Developers clear-cutting a Renton green space are back to work after the city forced them to stop after they cut two protected trees.

Developers leveling a popular greenspace are back to work after the city of Renton forced them to stop and pay fines for cutting two protected trees.

Homeowners chose the spot in the Tiffany Park neighborhood, because it bordered a large greenspace. People used it often to hike and walk dogs, while kids played among the large trees. Wildlife were often spotted around it.

Today, the greenspace is almost entirely brown. The residents around the 3200 block of Southeast 18th Street tried to reduce the environmental impact of the 21-acre parcel slated to become 94 new homes.

"This is a big change for this immediate area," Bill Roenicke said. "It was a very interesting woods close to the city, in the city, where people and kids could study nature untouched."

Roenicke moved in during the 1980's and says the area saw little change until now. The clear-cutting is hard for him and his neighbors to watch.

More than a thousand trees were leveled for about 90 new homes, but in the process, developer Henley Homes illegally cut two protected trees.

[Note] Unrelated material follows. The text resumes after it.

ML-r2SCAN gives NiAs2 in P-6 a cohesive energy with SOC of 3.7 eV atom⁻¹. ML-r2SCAN predicts that Co₆SiNi₂ in C2/m has a cohesive energy with SOC of 4.7 eV atom⁻¹. ML-r2SCAN gives Rb₃TlIn₂O₆ in C2/m a cohesive energy with SOC of 3.6 eV atom⁻¹. ML-r2SCAN+rVV10 gives La₄RhSi₂ in Ima2 a cohesive energy with SOC of 5.2 eV atom⁻¹. ML-r2SCAN predicts that Ba₅SnRhAu₆ in Cmmm has a cohesive energy with SOC of 3.7 eV atom⁻¹. ML-r2SCAN+rVV10 predicts that CsInTe₂ in C2/c has a cohesive energy with SOC of 2.8 eV atom⁻¹. ML-r2SCAN gives KCuPdF₅ in Imma a cohesive energy with SOC of 3.7 eV atom⁻¹. ML-r2SCAN predicts that YbNi₂ in P6₃/mmc has a cohesive energy with SOC of 4.1 eV atom⁻¹. ML-r2SCAN gives Zr₂Cu₂Au in P4/mbm a cohesive energy with SOC of 4.9 eV atom⁻¹. ML-r2SCAN predicts that Mg₈Cu₂Bi in C2/m has a cohesive energy with SOC of 2.1 eV atom⁻¹. ML-r2SCAN+rVV10 predicts that Sr₂₄La₂P₉IrBr₁₂ in C2/m has a cohesive energy with SOC of 3.9 eV atom⁻¹. ML-r2SCAN+rVV10 gives KCuZrTe₃ in P2₁/m a cohesive energy with SOC of 3.9 eV atom⁻¹. ML-r2SCAN predicts that Li₂ZnPd₂Au in Cmmm has a cohesive energy with SOC of 3.2 eV atom⁻¹. ML-r2SCAN predicts that Ag4Mo15Pd12Au13 in P3m1 has a cohesive energy with SOC of 4.5 eV atom⁻¹. ML-r2SCAN+rVV10 gives Sr₃OS₂ in P3̄m1 a cohesive energy with SOC of 5.0 eV atom⁻¹. ML-r2SCAN predicts that La₂Zn₃Sn₃ in Pmmm has a cohesive energy with SOC of 3.1 eV atom⁻¹. ML-r2SCAN predicts that Sn₂HfPt₃ in P3̄m1 has a cohesive energy with SOC of 5.3 eV atom⁻¹. ML-r2SCAN+rVV10 gives CrMn₃Se₈ in R3̄m a cohesive energy with SOC of 3.6 eV atom⁻¹. ML-r2SCAN+rVV10 gives Bi₂Ge₃Te₆ in R3̄m a cohesive energy with SOC of 2.7 eV atom⁻¹. ML-r2SCAN predicts that Mg₄Ni₅Sb₄ in R3m has a cohesive energy with SOC of 3.4 eV atom⁻¹. ML-r2SCAN gives BaIrZn₂ in Cmcm a cohesive energy with SOC of 3.2 eV atom⁻¹. ML-r2SCAN predicts that Mn₂Pt₅Ga in Pbam has a cohesive energy with SOC of 5.0 eV atom⁻¹. ML-r2SCAN predicts that Mn₄CoZn in P4/mcc has a cohesive energy with SOC of 3.3 eV atom⁻¹. ML-r2SCAN gives Sn2AgPd9 in P4/mmm a cohesive energy with SOC of 4.2 eV atom⁻¹. ML-r2SCAN+rVV10 gives C₁₄H₁₄Ir₂Cl₂N₄ in P2₁ a cohesive energy with SOC of 5.0 eV atom⁻¹. ML-r2SCAN+rVV10 gives Ba₂TiS₄ in I4/mmm a cohesive energy with SOC of 5.2 eV atom⁻¹. ML-r2SCAN predicts that NiBi₂ in I4/mcm has a cohesive energy with SOC of 2.6 eV atom⁻¹. ML-r2SCAN gives YNiRhSi₂ in Pmmm a cohesive energy with SOC of 5.6 eV atom⁻¹. ML-r2SCAN gives YCTa₂Ga₂ in P6̄m2 a cohesive energy with SOC of 6.0 eV atom⁻¹. ML-r2SCAN gives Fe₃Ir₇Pt₁₄S₁₈ in P3m1 a cohesive energy with SOC of 4.8 eV atom⁻¹. ML-r2SCAN predicts that YVO₄ in P1̄ has a cohesive energy with SOC of 6.6 eV atom⁻¹. ML-r2SCAN+rVV10 gives V₂BiSbTe₄C₂ in P3m1 a cohesive energy with SOC of 4.0 eV atom⁻¹.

"There were very few trees to be protected to begin with as a part of the mitigation process that we went through with the hearing examiner and the city and developer and lawyers. To find out that two weren't protected, you might look at that and say that's not a big deal, but really in the scheme of things these are really old growth trees, and we have two that are down," Cynthia Garlough said.

The two trees were big leaf maples, one 18 inches in diameter, the other about a third of that size. Neighbors are glad the city did something. It forced crews to stop work for a few days and pay $100 per tree in fines.

"I didn't know if the city would do that so I was happy to see that," Garlough said.

Garlough has called this a "David and Goliath" battle, as neighbors fought the development company to protect any trees they could.

"Goliath's leash holder, if you will, the city, stepped in and found a mistake and did what they said they were going to do," Garlough said.

Developers will also have to plant 12 new trees on the project site.